Task details: Search the listing for the string "held" and copy every line that contains it.

Exercise material:
-=-=-
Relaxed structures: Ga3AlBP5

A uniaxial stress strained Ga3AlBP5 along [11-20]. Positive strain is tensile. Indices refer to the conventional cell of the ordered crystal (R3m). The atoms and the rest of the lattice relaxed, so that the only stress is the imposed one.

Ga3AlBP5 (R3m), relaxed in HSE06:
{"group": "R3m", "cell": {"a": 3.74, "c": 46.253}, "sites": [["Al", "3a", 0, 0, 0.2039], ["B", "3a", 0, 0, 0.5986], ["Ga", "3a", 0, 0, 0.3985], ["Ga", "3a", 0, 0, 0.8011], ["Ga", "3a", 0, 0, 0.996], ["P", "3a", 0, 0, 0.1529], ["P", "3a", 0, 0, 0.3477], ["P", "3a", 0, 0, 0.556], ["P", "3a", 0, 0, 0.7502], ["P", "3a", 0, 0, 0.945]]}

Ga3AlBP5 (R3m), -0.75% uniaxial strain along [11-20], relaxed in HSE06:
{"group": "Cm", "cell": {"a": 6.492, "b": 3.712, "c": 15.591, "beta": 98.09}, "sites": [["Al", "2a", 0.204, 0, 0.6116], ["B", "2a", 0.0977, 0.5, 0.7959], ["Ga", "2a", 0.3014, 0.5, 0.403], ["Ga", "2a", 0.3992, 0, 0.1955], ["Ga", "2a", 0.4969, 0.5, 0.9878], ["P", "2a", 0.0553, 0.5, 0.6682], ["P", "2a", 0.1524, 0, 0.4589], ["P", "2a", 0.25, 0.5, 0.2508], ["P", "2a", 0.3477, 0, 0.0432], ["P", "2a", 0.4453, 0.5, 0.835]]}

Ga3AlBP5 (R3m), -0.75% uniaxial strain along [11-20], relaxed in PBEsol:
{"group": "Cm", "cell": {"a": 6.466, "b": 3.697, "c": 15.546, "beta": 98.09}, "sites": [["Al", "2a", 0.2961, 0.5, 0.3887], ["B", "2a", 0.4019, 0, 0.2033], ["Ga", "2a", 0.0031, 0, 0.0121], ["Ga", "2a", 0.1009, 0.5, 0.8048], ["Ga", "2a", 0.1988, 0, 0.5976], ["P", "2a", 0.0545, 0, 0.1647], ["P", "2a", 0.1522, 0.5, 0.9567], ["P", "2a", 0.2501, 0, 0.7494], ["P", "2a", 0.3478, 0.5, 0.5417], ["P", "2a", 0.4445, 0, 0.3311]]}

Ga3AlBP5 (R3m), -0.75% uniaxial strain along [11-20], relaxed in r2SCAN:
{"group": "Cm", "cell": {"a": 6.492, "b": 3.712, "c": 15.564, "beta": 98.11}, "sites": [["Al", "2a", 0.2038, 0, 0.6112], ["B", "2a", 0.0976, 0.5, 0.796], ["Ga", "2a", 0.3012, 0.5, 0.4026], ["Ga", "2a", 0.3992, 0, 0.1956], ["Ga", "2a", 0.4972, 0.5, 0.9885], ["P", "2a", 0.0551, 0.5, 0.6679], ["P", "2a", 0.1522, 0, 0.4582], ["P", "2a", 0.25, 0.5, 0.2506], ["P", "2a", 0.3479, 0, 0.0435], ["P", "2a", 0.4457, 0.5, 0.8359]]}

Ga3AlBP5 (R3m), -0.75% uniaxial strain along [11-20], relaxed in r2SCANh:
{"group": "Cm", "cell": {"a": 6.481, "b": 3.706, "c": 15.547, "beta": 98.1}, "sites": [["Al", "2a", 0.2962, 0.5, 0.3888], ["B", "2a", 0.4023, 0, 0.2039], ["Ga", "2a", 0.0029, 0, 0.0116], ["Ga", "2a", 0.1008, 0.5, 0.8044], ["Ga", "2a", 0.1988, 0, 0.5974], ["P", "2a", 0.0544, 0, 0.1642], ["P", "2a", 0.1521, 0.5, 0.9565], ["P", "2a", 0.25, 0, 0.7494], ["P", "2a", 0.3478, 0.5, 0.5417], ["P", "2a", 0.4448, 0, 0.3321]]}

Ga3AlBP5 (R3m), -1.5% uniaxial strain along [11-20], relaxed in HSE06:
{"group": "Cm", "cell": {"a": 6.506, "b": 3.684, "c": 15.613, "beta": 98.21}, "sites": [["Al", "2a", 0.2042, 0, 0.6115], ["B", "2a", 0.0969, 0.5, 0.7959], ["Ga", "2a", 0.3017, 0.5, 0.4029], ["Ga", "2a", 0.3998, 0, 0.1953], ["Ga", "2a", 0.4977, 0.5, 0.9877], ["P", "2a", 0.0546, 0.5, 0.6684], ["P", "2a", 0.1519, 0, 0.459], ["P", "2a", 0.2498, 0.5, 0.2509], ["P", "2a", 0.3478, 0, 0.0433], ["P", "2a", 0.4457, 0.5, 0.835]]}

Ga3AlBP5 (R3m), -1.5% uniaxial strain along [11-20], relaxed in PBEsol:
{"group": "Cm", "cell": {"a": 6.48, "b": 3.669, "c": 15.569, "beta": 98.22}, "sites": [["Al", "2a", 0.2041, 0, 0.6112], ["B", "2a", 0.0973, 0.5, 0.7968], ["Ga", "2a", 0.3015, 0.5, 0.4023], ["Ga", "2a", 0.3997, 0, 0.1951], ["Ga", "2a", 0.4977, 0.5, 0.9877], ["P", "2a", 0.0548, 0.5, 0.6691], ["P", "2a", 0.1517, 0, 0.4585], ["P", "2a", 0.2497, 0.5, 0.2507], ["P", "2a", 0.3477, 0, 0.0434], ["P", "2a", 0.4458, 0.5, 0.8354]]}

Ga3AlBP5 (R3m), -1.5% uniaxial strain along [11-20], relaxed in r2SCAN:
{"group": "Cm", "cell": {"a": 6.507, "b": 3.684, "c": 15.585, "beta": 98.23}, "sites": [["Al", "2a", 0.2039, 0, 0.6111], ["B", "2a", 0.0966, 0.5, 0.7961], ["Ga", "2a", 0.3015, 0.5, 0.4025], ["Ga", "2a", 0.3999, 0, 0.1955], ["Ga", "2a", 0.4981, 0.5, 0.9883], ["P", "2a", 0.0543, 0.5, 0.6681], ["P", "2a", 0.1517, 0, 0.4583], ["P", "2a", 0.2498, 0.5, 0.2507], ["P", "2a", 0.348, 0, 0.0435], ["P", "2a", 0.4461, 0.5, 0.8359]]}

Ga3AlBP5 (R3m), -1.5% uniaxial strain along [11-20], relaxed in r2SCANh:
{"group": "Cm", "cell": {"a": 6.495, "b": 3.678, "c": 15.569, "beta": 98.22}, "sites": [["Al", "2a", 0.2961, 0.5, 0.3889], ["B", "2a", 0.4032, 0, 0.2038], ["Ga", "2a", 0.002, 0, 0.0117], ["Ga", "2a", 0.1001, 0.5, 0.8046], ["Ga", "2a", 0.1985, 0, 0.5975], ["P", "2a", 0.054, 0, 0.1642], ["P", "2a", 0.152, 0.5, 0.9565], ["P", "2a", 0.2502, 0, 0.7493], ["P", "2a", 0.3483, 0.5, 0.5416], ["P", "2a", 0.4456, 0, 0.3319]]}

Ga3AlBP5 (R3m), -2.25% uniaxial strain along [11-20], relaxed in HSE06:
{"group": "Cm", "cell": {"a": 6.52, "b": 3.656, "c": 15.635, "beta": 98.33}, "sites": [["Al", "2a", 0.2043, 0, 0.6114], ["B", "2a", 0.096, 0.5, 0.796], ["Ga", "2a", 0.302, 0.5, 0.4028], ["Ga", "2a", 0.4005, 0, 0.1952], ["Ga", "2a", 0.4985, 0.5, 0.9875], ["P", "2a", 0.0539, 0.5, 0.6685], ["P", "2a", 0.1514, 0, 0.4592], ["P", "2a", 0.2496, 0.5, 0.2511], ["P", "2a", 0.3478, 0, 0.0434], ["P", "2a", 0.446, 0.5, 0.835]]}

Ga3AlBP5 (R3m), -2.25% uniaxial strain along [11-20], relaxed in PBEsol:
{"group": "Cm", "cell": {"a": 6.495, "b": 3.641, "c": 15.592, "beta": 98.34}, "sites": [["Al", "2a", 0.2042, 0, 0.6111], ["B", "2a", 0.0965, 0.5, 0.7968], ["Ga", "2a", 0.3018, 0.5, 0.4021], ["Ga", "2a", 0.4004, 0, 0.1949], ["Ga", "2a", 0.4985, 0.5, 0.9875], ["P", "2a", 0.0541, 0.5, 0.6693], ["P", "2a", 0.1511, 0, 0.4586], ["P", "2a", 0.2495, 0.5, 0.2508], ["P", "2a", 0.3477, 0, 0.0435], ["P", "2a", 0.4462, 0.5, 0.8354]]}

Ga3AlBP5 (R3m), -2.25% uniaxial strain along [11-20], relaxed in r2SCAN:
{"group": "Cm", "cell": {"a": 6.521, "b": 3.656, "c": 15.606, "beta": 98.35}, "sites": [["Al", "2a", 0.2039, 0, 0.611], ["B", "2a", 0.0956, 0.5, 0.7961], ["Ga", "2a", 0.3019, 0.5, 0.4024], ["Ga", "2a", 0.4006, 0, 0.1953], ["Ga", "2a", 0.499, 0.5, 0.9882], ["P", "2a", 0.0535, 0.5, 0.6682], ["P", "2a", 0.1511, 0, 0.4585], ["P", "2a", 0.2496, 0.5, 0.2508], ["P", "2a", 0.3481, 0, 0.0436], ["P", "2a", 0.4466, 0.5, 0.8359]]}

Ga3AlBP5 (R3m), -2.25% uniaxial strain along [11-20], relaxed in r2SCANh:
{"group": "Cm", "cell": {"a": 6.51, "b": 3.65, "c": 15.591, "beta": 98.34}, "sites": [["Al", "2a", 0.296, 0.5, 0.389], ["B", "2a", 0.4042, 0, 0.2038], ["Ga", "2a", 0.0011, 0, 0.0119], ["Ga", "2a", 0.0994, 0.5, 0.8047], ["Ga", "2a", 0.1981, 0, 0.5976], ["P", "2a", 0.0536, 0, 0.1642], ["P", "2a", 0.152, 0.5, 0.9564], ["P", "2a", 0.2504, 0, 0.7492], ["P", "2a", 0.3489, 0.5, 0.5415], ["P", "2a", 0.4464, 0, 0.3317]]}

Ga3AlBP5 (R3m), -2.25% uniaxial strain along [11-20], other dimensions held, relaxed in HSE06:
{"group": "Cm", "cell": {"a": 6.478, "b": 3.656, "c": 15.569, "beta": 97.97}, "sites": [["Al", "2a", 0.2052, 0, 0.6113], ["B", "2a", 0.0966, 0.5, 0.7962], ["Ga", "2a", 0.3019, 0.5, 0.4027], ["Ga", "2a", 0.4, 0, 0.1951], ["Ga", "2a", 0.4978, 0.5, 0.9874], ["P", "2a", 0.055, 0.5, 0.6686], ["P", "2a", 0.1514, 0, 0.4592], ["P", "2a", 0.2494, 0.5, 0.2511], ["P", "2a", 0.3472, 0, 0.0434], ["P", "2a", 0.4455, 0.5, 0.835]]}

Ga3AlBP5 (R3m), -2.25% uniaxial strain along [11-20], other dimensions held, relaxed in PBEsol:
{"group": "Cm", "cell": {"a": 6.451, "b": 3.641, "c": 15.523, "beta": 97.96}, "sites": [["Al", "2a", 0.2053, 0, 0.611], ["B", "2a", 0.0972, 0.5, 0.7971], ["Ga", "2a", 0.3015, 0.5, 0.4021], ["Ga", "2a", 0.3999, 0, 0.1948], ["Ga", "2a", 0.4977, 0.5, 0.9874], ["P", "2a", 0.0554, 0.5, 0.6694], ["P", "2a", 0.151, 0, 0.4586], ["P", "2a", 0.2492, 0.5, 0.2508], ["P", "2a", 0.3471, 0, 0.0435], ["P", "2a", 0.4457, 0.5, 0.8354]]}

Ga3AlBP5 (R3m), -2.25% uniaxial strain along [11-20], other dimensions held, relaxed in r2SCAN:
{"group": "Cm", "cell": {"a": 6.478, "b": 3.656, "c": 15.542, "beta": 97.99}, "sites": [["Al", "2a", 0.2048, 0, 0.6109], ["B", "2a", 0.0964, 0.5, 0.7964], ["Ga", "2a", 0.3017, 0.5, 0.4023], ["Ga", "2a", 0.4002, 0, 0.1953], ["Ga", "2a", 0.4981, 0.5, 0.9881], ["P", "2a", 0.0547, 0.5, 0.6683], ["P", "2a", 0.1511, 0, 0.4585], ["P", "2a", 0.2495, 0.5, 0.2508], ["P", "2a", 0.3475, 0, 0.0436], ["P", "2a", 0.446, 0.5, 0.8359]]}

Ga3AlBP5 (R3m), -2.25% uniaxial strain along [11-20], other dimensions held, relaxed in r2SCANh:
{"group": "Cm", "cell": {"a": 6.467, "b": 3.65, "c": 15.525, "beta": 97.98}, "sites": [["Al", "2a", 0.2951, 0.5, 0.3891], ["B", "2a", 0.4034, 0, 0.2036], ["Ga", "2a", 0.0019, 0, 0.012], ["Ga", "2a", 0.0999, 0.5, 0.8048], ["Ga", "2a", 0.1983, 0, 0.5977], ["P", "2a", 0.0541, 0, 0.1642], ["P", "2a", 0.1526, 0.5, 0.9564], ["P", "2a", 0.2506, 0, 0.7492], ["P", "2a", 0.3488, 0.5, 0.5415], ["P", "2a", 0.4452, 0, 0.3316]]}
-=-=-
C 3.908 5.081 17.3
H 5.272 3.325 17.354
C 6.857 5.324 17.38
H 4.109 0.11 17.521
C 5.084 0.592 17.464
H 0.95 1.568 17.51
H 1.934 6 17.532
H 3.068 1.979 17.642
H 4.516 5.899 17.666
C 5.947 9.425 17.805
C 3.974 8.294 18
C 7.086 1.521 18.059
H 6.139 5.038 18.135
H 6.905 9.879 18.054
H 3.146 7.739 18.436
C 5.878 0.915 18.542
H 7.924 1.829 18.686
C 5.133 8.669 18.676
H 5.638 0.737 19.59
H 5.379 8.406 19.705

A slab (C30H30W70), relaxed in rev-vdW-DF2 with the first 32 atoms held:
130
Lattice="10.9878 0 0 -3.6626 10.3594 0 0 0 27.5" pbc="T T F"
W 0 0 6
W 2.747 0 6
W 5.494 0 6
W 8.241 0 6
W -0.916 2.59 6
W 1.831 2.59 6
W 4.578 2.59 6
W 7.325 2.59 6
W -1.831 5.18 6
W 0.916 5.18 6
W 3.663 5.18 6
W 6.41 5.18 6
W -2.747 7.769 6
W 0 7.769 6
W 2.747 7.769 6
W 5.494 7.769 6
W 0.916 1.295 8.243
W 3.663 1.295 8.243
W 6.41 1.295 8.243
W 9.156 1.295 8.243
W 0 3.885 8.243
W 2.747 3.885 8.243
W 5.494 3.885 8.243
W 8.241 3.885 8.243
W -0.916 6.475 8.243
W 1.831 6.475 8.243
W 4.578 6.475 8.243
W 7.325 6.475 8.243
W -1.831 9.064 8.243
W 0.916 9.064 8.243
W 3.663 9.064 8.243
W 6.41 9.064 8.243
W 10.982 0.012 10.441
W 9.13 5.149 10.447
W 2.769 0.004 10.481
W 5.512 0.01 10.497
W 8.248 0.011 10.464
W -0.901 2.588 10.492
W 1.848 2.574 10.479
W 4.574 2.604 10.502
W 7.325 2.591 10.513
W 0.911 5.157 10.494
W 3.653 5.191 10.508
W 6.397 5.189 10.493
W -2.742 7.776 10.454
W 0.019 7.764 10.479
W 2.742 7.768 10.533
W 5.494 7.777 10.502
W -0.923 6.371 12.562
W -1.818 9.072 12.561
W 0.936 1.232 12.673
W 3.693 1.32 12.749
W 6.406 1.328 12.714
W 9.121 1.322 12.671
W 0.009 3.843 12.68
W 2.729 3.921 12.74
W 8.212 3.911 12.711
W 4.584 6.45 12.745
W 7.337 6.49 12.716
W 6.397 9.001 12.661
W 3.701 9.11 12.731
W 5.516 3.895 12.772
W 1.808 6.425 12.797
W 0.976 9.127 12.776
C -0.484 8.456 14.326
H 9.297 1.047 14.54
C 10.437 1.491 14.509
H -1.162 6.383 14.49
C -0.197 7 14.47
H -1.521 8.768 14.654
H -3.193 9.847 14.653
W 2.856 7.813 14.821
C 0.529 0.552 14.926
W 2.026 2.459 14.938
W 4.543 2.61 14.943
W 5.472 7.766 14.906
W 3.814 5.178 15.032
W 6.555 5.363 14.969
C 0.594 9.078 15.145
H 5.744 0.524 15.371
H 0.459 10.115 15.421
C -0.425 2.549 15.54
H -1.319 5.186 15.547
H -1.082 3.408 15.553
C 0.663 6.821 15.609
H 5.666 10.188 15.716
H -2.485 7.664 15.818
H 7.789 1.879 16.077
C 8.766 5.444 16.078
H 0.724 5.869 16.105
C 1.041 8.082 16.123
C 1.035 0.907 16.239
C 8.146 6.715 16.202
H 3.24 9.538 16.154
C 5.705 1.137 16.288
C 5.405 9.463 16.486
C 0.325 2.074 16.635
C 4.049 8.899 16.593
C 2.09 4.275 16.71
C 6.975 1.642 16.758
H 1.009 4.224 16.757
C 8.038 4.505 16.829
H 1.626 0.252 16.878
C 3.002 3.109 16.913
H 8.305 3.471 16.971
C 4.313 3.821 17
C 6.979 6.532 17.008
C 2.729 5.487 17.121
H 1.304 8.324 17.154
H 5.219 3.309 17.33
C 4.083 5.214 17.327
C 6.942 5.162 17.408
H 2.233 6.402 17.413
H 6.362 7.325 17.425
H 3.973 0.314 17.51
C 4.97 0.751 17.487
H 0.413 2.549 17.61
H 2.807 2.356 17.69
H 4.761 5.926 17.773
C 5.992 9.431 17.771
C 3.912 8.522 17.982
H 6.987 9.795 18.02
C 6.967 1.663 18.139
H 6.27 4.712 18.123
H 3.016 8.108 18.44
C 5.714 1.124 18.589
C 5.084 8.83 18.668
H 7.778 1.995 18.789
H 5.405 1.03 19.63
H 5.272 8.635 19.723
-=-=-
Answer section:
Ga3AlBP5 (R3m), -2.25% uniaxial strain along [11-20], other dimensions held, relaxed in HSE06:
Ga3AlBP5 (R3m), -2.25% uniaxial strain along [11-20], other dimensions held, relaxed in PBEsol:
Ga3AlBP5 (R3m), -2.25% uniaxial strain along [11-20], other dimensions held, relaxed in r2SCAN:
Ga3AlBP5 (R3m), -2.25% uniaxial strain along [11-20], other dimensions held, relaxed in r2SCANh:
A slab (C30H30W70), relaxed in rev-vdW-DF2 with the first 32 atoms held:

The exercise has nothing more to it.